New research from Faros AI and Google's DORA report reveals that teams using AI coding assistants hit a productivity paradox: they write code 80-98% faster, but spend 91% longer on code review. The bottleneck just moved, and the time savings evaporated into organizational friction.
The numbers are striking. Teams with high AI adoption saw code output surge 98%, with more pull requests merged. Sounds great, right? Except code review times ballooned 91% simultaneously, and average PR sizes increased 154%.
As Google's Addy Osmani puts it in his analysis: "We got faster cars, but the roads got more congested."
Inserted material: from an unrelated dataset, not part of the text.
Calculated properties

According to PBEsol ΔSCF on r2SCAN+rVV10 geometries, a surface Al atom (bonded to F and 3 O, and to O of the adsorbate; 1.5 Å below the adsorbate-free surface's top heavy atom) beside intact adsorbed acetylacetone (enol) on am-Al2O3 with a surface F concentration of 7.2 at./nm² (coverage 0.90 × 10¹⁴ cm⁻²) (remark: its lab check passed, but had no case like this; one small patch, and a learned potential made the glass; the surface is metastable, as it has a lower form; its calibration, in a metal, may not carry over) has a core-level Al 2p3/2 binding energy (from the vacuum level of the adsorbate-free surface, calibrated to one measured line) of 81.39 eV.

Here's what's happening: when code generation becomes cheap and fast, teams produce vastly more code. But human review capacity hasn't scaled proportionally. According to recent survey data, only 48% of developers consistently review AI-generated code before committing, despite 38% finding that "reviewing AI-generated logic actually requires more effort than reviewing human-written code."
The productivity gains from AI coding tools look great until you zoom out and see the whole system. Turns out writing code was never the slow part - understanding and maintaining it was.
Osmani introduces the concept of "comprehension debt" - the accumulating cost of reviewing code you can no longer write from scratch. This creates dependency and potential skill atrophy among teams relying heavily on AI assistance. When developers generate code they don't fully understand, review becomes harder, bugs slip through, and the codebase becomes progressively more opaque.
This isn't an argument against AI coding tools. They're genuinely useful for boilerplate, documentation, and exploring unfamiliar APIs. But the industry narrative that AI will 10x developer productivity is running into the reality that software engineering isn't just typing speed.
The constraint in most engineering organizations isn't how fast you can write code. It's how fast you can verify it works, understand what it does, maintain it over time, and coordinate changes across teams. AI assistants are incredible at the first part. They're not helping with the rest.
Faster generation doesn't equal faster shipping when verification becomes the constraint. The productivity paradox reveals a fundamental truth about software development: the hard part was never the typing.